- **Selected text**

English version
Accueil     À propos     Téléchargement     Ressources     Contactez-nous    

Ce site est rarement mis à jour. Pour les informations les plus récentes, rendez-vous sur le nouveau site OCaml à l'adresse ocaml.org.

Browse thread
[Caml-list] Bug with really_input under cygwin
[ Home ] [ Index: by date | by threads ]
[ Search: ]

[ Message by date: previous | next ] [ Message in thread: previous | next ] [ Thread: previous | next ]
Date: 2004-03-10 (15:25)
From: Nuutti Kotivuori <naked+caml@n...>
Subject: Re: [Caml-list] Bug with really_input under cygwin
skaller@users.sourceforge.net wrote:
> On Wed, 2004-03-10 at 09:30, Eric Dahlman wrote:
>> Howdy all,
>> I have some code which is reads in a whole file in and returns it
>> as a string.

- **To do**
According to the thread page about the really_input bug under cygwin, on what date and at what time was Nuutti Kotivuori's message posted?

- **Source material**
Calculations on the monoclinic ordered Hf<sub>0.5</sub>Ti<sub>0.5</sub>O<sub>2</sub>(100) surface (#4) (film 4.9 angstroms in thickness) with PBE yield a CBM depth below vacuum of 4.65 eV. With r2SCAN+D3(BJ), we obtain for the rhombohedral ordered In<sub>0.4</sub>Ga<sub>0.6</sub>P<sub>0.2</sub>As<sub>0.8</sub>(11-20) surface (#160) (film 8.2 angstroms in thickness) (remark: doubtful: it includes the strain energy of another functional's geometry) a surface formation energy of 0.77 J/m2. Calculations on a Ga dopant on a Zn site (site 1 of 2) in 4H-zinc sulfide (substituted fraction x = 1/16) with r2SCAN (remark: doubtful: the moment doesn't fit the electron count, so bands are partly filled on this k-mesh) yield a total magnetization of the cell of 0.667 μB and a highest spin magnetic moment among all atomic sites of 0.154 μB. Calculations on the rhombohedral B<sub>2</sub>NP(11-20) surface (#160) (film 4.3 angstroms in thickness) with HSE03 (remark: doubtful: the step to a band edge, which was taken from another method's bands, may not hold here) yield a calculated band gap of 0.00 eV. With PBEsol, we obtain for a neutral vacancy on the N sublattice in trigonal tungsten mononitride (#156) (36-atom supercell at +1% (0001) epitaxial strain) a mean outward relaxation of the nearest neighbours around the defect of -0.029 Å and a maximum host-atom displacement Δr<sub>max</sub> of 0.061 Å. Calculations on orthorhombic BaSrTiSnO<sub>6</sub> (#47) with SevenNet-0+D3(BJ) (machine-learned potential) yield a bulk elastic modulus of 156 GPa. Calculations on a free-standing 2D crystal of In3TeSeS (No. 8) (1L) with HSE06 yield a calculated band gap of 2.29 eV. Calculations on the rhombohedral antimony(11-20) surface (#166) (film 10.9 angstroms in thickness) with PBE+D4 (remark: doubtful: it includes the strain energy of another functional's geometry) yield a surface formation energy of 0.64 J/m2. Calculations on orthorhombic HfSn<sub>3</sub>O<sub>8</sub> (#71) with rSCAN (remark: doubtful: it includes the strain energy of another functional's geometry) yield a formation energy from the elements of -2.36 eV atom⁻¹. Calculations on trigonal Cr<sub>2</sub>NCl (#156) with PBEsol (remark: doubtful) yield a density of states within about 0.2 eV of the Fermi energy of 1.057 states/eV per atom and a mean Fermi velocity ⟨v<sub>F</sub>⟩ of 1.448 10⁵ m/s. With PBEsol, we obtain for a Bi dopant on a Ge site (site 3 of 6) in monoclinic ordered Si<sub>0.5</sub>Ge<sub>0.5</sub> (#8) (substituted fraction x = 1/18) (remark: doubtful) a substitutional energy of 1.13 eV. Calculations on the (010) surface of TiNbSi4 (P21/m) (7.1 Å film) with PW91 yield an E<sub>vac</sub> − E<sub>F</sub> of 4.41 eV. Calculations on the rhombohedral CoFe(11-20) surface (#166) (film 6.4 angstroms in thickness) with PBE yield a mean nearest-neighbour distance of 2.427 Å, an extent of the slab's atomic coordinates along the surface normal of 5.035 Å and a closest atom–atom distance of 2.362 Å. Calculations on a Zn dopant on a Na site (11-fold site) in hexagonal sodium antimonide (#194) (substituted fraction x = 1/18) with PW91 yield a substitutional energy of 1.46 eV. Calculations on rhombohedral CdPSe<sub>3</sub> (#148) with optB88-vdW yield a bulk elastic modulus of 33 GPa. Calculations on the (100) surface of GeSi3 (C2/m) (18.9 Å film, hydrogen-capped) with AM05 yield a calculated minimum direct energy gap of 0.810 eV. Calculations on a neutral vacancy on the Mg sublattice (site 1 of 4) in hexagonal magnesium sulfide (#186) (Mg-rich environment, 48 atoms per supercell) with PBE (remark: doubtful: it includes the strain energy of another functional's geometry) yield a defect formation enthalpy ΔH<sub>f</sub> of 5.95 eV. Calculations on a nanosheet of trigonal WSSe (#164) (5 monolayers) with PBE+D3(BJ) yield a calculated minimum direct energy gap of 1.159 eV. In the lab, WSSe (alloy, P63/mmc) shows an optical gap of 1.77 eV (1 layer, micro-photoluminescence peak). With PBE+D3(BJ), we obtain for a sheet of PbTiCl3I3 (P3) (1 layer) an IP of 6.32 eV. Calculations on trigonal ordered In<sub>0.75</sub>Ga<sub>0.25</sub>Se<sub>0.75</sub>S<sub>0.25</sub> (#156) (at a (0001) biaxial strain of -3%, indices referred to the ordered structure's axes) with PBE+D3(BJ) yield a unit cell dimension a of 3.811 Å and a unit-cell edge length c of 16.68 Å. With MS2, we obtain for the orthorhombic BC<sub>2</sub>N(110) surface (#17) (film 10.2 angstroms in thickness) an IP of 5.60 eV. Calculations on a neutral vacancy on the Sb sublattice in aluminum antimonide (Sb-rich environment, 32 atoms per supercell) with PBE+D3(BJ) yield a defect formation enthalpy ΔH<sub>f</sub> of 3.82 eV. With PBEsol, we obtain for the tetragonal LiAlSi(001) surface (#129) (film 19.9 angstroms in thickness) a mean nearest-neighbour distance of 2.607 Å, an extent of the slab's atomic coordinates along the surface normal of 17.70 Å and a closest atom–atom distance of 2.542 Å. With PBEsol, we obtain for a (001) film of Al2Si2O7 (about 9 Å thick (on the ordered crystal's own axes), with Sc for the outermost Al) a mean nearest-neighbour distance of 1.659 Å, a z<sub>max</sub> − z<sub>min</sub> of the atomic positions of 8.269 Å and a substituent–host NN distance in the slab of 1.846 Å. Calculations on a neutral vacancy on the Te sublattice in altaite (lead telluride) (Pb-rich environment, 32 atoms per supercell) with PBEsol yield a defect formation enthalpy ΔH<sub>f</sub> of 1.38 eV. Calculations on the (10-10) surface of TiCrAlC (P-3m1) (7.7 Å film) with PBEsol (remark: doubtful) yield an E<sub>vac</sub> − E<sub>F</sub> of 3.73 eV. With LDA, we obtain for the monoclinic ordered Ga<sub>0.75</sub>In<sub>0.25</sub>N(010) surface (#8) (film 8.3 angstroms in thickness) (remark: doubtful: it includes the strain energy of another functional's geometry) a surface formation energy of 1.77 J/m2. With PBE, we obtain for the orthorhombic Ni<sub>2</sub>GaAs(100) surface (#31) (film 6.9 angstroms in thickness) an E<sub>vac</sub> − E<sub>F</sub> of 4.65 eV. With SevenNet-l3i5 (machine-learned potential), we obtain for the orthorhombic TaWGeSi<sub>3</sub>(010) surface (#38) (film 4.6 angstroms in thickness) a surface formation energy of 1.15 J/m2. With LDA, we obtain for Si4CGe3 (R3m) a density of states within about 0.4 eV of the Fermi energy of 0.099 states/eV per atom. Calculations on monoclinic copper germanium selenide (#9) with PBEsol yield a unit cell dimension a of 6.759 Å, a unit cell dimension b of 11.77 Å, a unit-cell edge length c of 6.804 Å, a density of 5.679 g/cm^3, a mean nearest-neighbour distance of 2.376 Å and a β (conventional cell) of 109.3 deg. In the lab, it shows a = 6.77, b = 11.862, c = 6.771 Å (single crystal, 293 K, single-crystal X-ray diffraction, on the paper's own axes). In the lab, Cu2GeSe3 (ZnS type) shows a density of 5.65 g/cm³ (directly measured, not X-ray). Calculations on orthorhombic WCrSi<sub>4</sub> (#65) with LDA yield a unit cell dimension a of 4.429 Å, a unit cell dimension b of 7.641 Å, a unit-cell edge length c of 4.419 Å, a density of 7.732 g/cm^3, a mean nearest-neighbour distance of 2.520 Å and a closest atom–atom distance of 2.478 Å.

DFT results

crystal & symmetry & system & theory & remark & result & measured \\
\hline
Mo$_3$Nb$_2$ & - & film with its surfaces parallel to the (100) planes, about 13 Å thick ({211} on the underlying cubic axes), with Ta for the outermost Mo & GGA-PBE & - & avg. NN distance r$_{NN}$ 2.704 angstrom; vertical height h between the lowest and highest atoms 11.62 angstrom; separation between a replacement atom and the closest atom in the rest of the thin film 2.645 angstrom & - \\
zinc-blende aluminium phosphide & - & (110) slab, 17.5 Å film & GGA-PBE & - & computed lowest direct bandgap 1.574 eV & bulk AlP (zincblende, F-43m): smallest direct gap 3.62 eV (298 K) \\
ScYN$_2$ & P4/mmm & (110) slab, 21.3 Å film & BLYP & - & ionisation energy 3.02 eV & - \\
ordered K$_{0.5}$Li$_{0.5}$Ta$_{0.5}$Nb$_{0.5}$O$_3$ & R3 & - & GGA-PBEsol & - & cell volume per atom 12.3 Å³/atom & - \\
ZrSi2-type hafnium digermanide & - & (001) slab, 3.7 Å film & GGA-PBE & - & electron work function 4.14 eV & - \\
Li2ZrMoO6 & R-3 & - & LDA & - & hole conductivity effective mass (directional harmonic mean) 1.875 m_e; Voigt–Reuss–Hill shear modulus 81.80 GPa; Hill-averaged Young's modulus 206.6 GPa; elastic stiffness constant C$_{11}$ 250.8 GPa; elastic stiffness constant C$_{12}$ 61.51 GPa & - \\
ZrSiC2 & R3m & (11-20) surface, 8.2 Å film & LDA & - & EA 3.25 eV & - \\
Au4Ag & R-3m & (10-11) surface, 10.1 Å film & EAM (force field) & - & specific surface energy 1.09 J/m^2 & - \\
tantalum mononitride (TaN) & P-3m1 & neutral vacancy on the Ta sublattice ($\mathrm{V_{Ta}}$), 36-atom cell & GGA-PBEsol & - & avg. 1NN radial relaxation around the defect (+ outward, − inward) 0.050 angstrom; largest displacement of a host atom 0.135 angstrom & - \\
rock-salt AlAs & Fm-3m & neutral Al vacancy, 54-atom cell, Al-rich & r²SCAN & doubtful & E$_{form}$ 1.53 eV & - \\
rutile iridium dioxide & - & (100) slab, 17.9 Å film & GGA-PBEsol & - & near-Fermi-level density of states (DOS, window half-width ≈ 0.2 eV) 0.657 states/eV per atom & - \\
In2GaAs3 & Imm2 & (100) surface, 8.4 Å film & HSEsol & - & computed band gap 1.62 eV & - \\
AgMg2 & P63/mmc & - & PET-OMAD-S (machine-learned potential) & - & B$_0$ 42 GPa & - \\
TiNb3Al2C2 & P3m1 & B substituting for C (next to 3 Nb and 3 Ti), 1 in 8 & GGA-PBE & - & near-Fermi-level density of states (DOS, window half-width ≈ 0.4 eV) 0.363 states/eV per atom & - \\
ZnBe & R-3m & - & GGA-PBEsol & - & ρ$_{0λ}$ along c 15.40 10⁻¹⁶ Ω m²; ΔE$_{mix}$ vs. P63/mmc Be and P63/mmc Zn 105.9 meV per atom & - \\
wurtzite beryllium selenide & - & (11-20) slab, 11.0 Å film & HSE03 & - & computed band gap 3.81 eV & bulk BeSe (F-43m): band gap 4.2 eV \\
Al$_2$InP$_3$ & P3m1 & (11-20) slab, 4.0 Å film & GGA-PBE & - & EA 3.70 eV & - \\
L12 AuAg$_3$ & Pm-3m & - & WC & - & B$_0$ 140 GPa & - \\
NbTa$_2$C$_3$ & Immm & (001) slab, 4.7 Å film & LDA & - & electron work function 4.19 eV & - \\
PtSeTe & P3m1 & neutral Pt-on-Te antisite, 27-atom cell, from the pure elements & PET-OMAD-S (machine-learned potential) & - & E$_{form}$ 1.65 eV & - \\
scrutinyite-type stannic oxide & - & (001) slab, 13.1 Å film & HSE06@PBE & - & computed lowest direct bandgap 2.105 eV & SnO2 (Pbcn): band gap 3.74 eV (film, optical transmission) \\
hafnium diselenide (HfSe$_2$) & - & vanadium at the Hf position in a sheet, 1 in 12 & r²SCAN & - & max. atomic spin moment m$_s$ 1.491 Bohr magnetons & - \\
ordered Hf$_{0.2}$Zr$_{0.8}$O$_2$ & I4/m & vanadium at the Hf position, 1 in 4 & HSE03 & - & computed HOMO-LUMO gap 2.088 eV; total magnetic moment per cell 1 Bohr magnetons; max. atomic spin moment m$_s$ 0.950 Bohr magnetons & - \\
Al$_2$NiRu & P4/mmm & (110) slab, 6.3 Å film & GGA-PBEsol & - & specific surface energy 2.18 J/m^2 & - \\
TiNbO4 & I-4m2 & - & MACE-MPA-0 (machine-learned potential) & - & cell volume per atom 12.5 Å³/atom & - \\
WVGe$_2$Si$_2$ & P4/mmm & (110) slab, 6.8 Å film & GGA-PBEsol & - & near-Fermi-level density of states (DOS, window half-width ≈ 0.2 eV) 0.931 states/eV per atom & - \\
kesterite-type copper zinc silicon selenide & - & - & r²SCAN & - & computed largest spacing between adjacent energy levels near the Fermi level 1.125 eV; computed HOMO-LUMO gap 1.125 eV & Cu2ZnSiSe4 (Pmn21): band gap 2.35 eV (roughly, a direct gap, at room temperature, by electrolyte electroreflectance, on a single crystal) \\
anosovite-type tantalum(V) nitride & - & (001) slab, 10.3 Å film & LDA & - & ionisation energy 5.18 eV & Ta3N5 (orthorhombic, Cmcm): ionisation energy 6.2 eV (nanostructure, UPS) \\
Al$_4$ZnPd & R-3m & (11-20) slab, 8.3 Å film & optB86b-vdW & doubtful: it includes the strain energy of another functional's geometry & specific surface energy 1.32 J/m^2 & - \\
MoWN & I4$_1$md & - & WC & - & near-Fermi-level density of states (DOS, window half-width ≈ 0.2 eV) 0.645 states/eV per atom & - \\
epsilon-indium monoselenide & - & Bi at the Se position ($\mathrm{Bi_{Se}}$) (site 2 of 2), 1 in 16 & PBE+D3(BJ) & - & cell length a 4.051 angstrom; lattice constant c 16.61 angstrom; average of the 3 shortest interatomic distances from the doping site 2.868 angstrom; change in cell volume per atom 1.670 % & - \\
MnP-type PdSi & Pnma & (010) surface, 5.1 Å film & GGA-PBEsol & - & specific surface energy 1.53 J/m^2 & - \\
CrSb3S8 (space group R-3m), sheet, 2 layers / PBEsol+DMFT / highest long-lived on-site d-electron moment in the paramagnetic (PM) phase 2.223 μ_B / largest instantaneous d-electron local moment 2.752 μ_B
Y2ScGa9 (space group P4/mmm, no. 123), neutral Y interstitial, 24 atoms per supercell, pure elements as reference / PET-OMat-S (machine-learned potential) / defect formation energy 1.27 eV
BaCu2GaS4 (space group I-42m), (100) surface, 9.5 Å film / r2SCAN+D3(BJ)-ATM+SOC (remark: doubtful: the cell's symmetry or starting geometry may have kept it from a lower structure) / density of states within about 0.2 eV of the Fermi energy 0.641 states/eV per atom
Sb2SSe2 (space group R3m, no. 160) / PBEsol+D3 / electron effective mass m* 0.19 m₀
In3AsSb2 (space group P1, no. 1), neutral In monovacancy (next to 1 As, 2 In and 3 Sb), supercell of 36 atoms / mBEEF / density of states within about 0.4 eV of the Fermi energy 0.384 states/eV per atom
Ca2TiPt3Si4 (space group P-4m2, no. 115), neutral Si monovacancy (site 2 of 3), supercell of 40 atoms / DFT-PBEsol / density of states within about 0.4 eV of the Fermi energy 0.515 states/eV per atom
Ag2CuSbTe4(100) slab (space group I-42m, no. 121), 6.2 Å thick film / DFT (r2SCAN) / E_surf 0.38 J/m2
Pd4Pt2Ge3 (space group Amm2, no. 38) / PET-OMat-S (machine-learned potential) / E_form -0.50 eV atom⁻¹
BaSrSeTe (space group R3m), (11-20) surface, 11.6 Å film / DFT (r2SCAN) / E_surf 0.65 J/m2
Pd6Cu2Ge (space group C2/m) / hybrid DFT (HSE06) / calculated band gap 0.00 eV
BrI (space group Cmcm, no. 63) / PBEsol+D3(BJ) / hole effective mass (harmonic mean over directions) 1.308 m₀
Ru5Pt3 (space group Cmm2, no. 35), neutral Ru monovacancy (next to 4 Pt and 8 Ru), Ru-rich limit, 32-atom supercell / r2SCAN+SOC (remark: doubtful: it includes the strain energy of another functional's geometry) / defect formation energy 1.44 eV
Zr2FePtSb2 (space group I-42d, no. 122) / hybrid DFT (HSE06) / calculated largest gap near EF 1.547 eV / calculated energy gap between occupied and unoccupied states 1.547 eV
Ba6Mg7 (space group R-3m), neutral Ba vacancy (14-fold site), 26-atom cell / DFT (r2SCAN) / density of states within about 0.4 eV of the Fermi energy 0.962 states/eV per atom
Zr2ZnSi(010) slab (space group Amm2, no. 38), 7.6 Å thick film / rev-vdW-DF2 (remark: doubtful: it includes the strain energy of another functional's geometry) / E_surf 2.25 J/m2
V2W (space group I4/mmm, no. 139), neutral vanadium monovacancy, V-rich limit, 27-atom supercell / hybrid DFT (HSE06) (remark: doubtful: it includes the strain energy of another functional's geometry) / defect formation energy 3.57 eV
TaW4N5 (space group Cm), neutral O interstitial, 30-atom cell, from the pure elements / MS0 (remark: doubtful: it includes the strain energy of another functional's geometry) / defect formation energy 3.38 eV
Mn3Si (space group R-3m, no. 166) / DFT (r2SCAN) / bulk elastic modulus 153 GPa
Sr2PdGa3 (space group P-6m2, no. 187), neutral Pd interstitial, supercell of 24 atoms / DFT (r2SCAN) / density of states within about 0.4 eV of the Fermi energy 0.523 states/eV per atom
YPd2Al (space group P63/mmc, no. 194), Ni substitutional on Al, substitution level 1/8 / DFT-PBEsol / density of states within about 0.4 eV of the Fermi energy 0.548 states/eV per atom
TiSnTe4 (space group Cmc21) / r2SCAN+rVV10 / E_form -0.46 eV atom⁻¹
Sn4GeSi3 (space group R3m), neutral Si vacancy (next to 3 Ge and 1 Si), 32-atom cell / DFT-PBEsol (remark: doubtful: the average over energy may be far from the value at the Fermi level itself, and can even change the other way) / density of states within about 0.4 eV of the Fermi energy 0.247 states/eV per atom
Ti2WCo3Ge3(010) slab (space group Amm2, no. 38), 15.7 Å thick film / DFT-PBEsol / E_surf 2.56 J/m2
LaZnSi (space group F222, no. 22) / hybrid DFT (HSE06) / volume 22.4 Å^3/atom
LaFeIrSi2(100) slab (space group I-4m2, no. 119), 8.1 Å thick film / PET-OMat-S (machine-learned potential) / E_surf 1.71 J/m2
MgCd4HgTe6 (space group Cm), P substituting for Te (site 1 of 6), 1 in 18 / DFT (r2SCAN) / unit cell dimension a 15.24 Å / cell length b 4.584 Å / lattice constant c 13.07 Å / average distance from the dopant site to its 4 nearest neighbors 2.504 Å / per-atom volume change ΔV/V0 -1.926 %
ScNbSi(100) slab (space group I4/mmm, no. 139), 5.7 Å thick film / hybrid DFT (HSE06) / density of states within about 0.2 eV of the Fermi energy 0.570 states/eV per atom
epsilon-FeSi, In substitutional on Fe, substitution level 1/16 / DFT (r2SCAN) (remark: doubtful: the moment doesn't fit the electron count, so bands are partly filled on this k-mesh) / calculated energy gap between occupied and unoccupied states 0.000 eV
BaAg2SiSe2Te2(110) slab (space group Fmm2, no. 42), 10.9 Å thick film / hybrid DFT (HSE06) / mean distance to the closest neighbouring atom 2.585 Å / film thickness (nucleus to nucleus) 10.69 Å / separation of the closest pair of atoms 2.264 Å
Ti2Cr2CuTe8 (space group Imm2, no. 44) / DFT (r2SCAN) / calculated band gap 0.00 eV
BaTi2Nb2O6 (space group P4/mmm), neutral O vacancy (3-fold site), 33-atom cell, from the pure elements / BEEF-vdW (remark: doubtful: it includes the strain energy of another functional's geometry) / defect formation energy 5.70 eV
ScIrGa2 (space group Cmcm, no. 63) / rev-vdW-DF2 (remark: doubtful: it includes the strain energy of another functional's geometry) / E_form -0.68 eV atom⁻¹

- **Answer to this task**
2004-03-10, at 15:25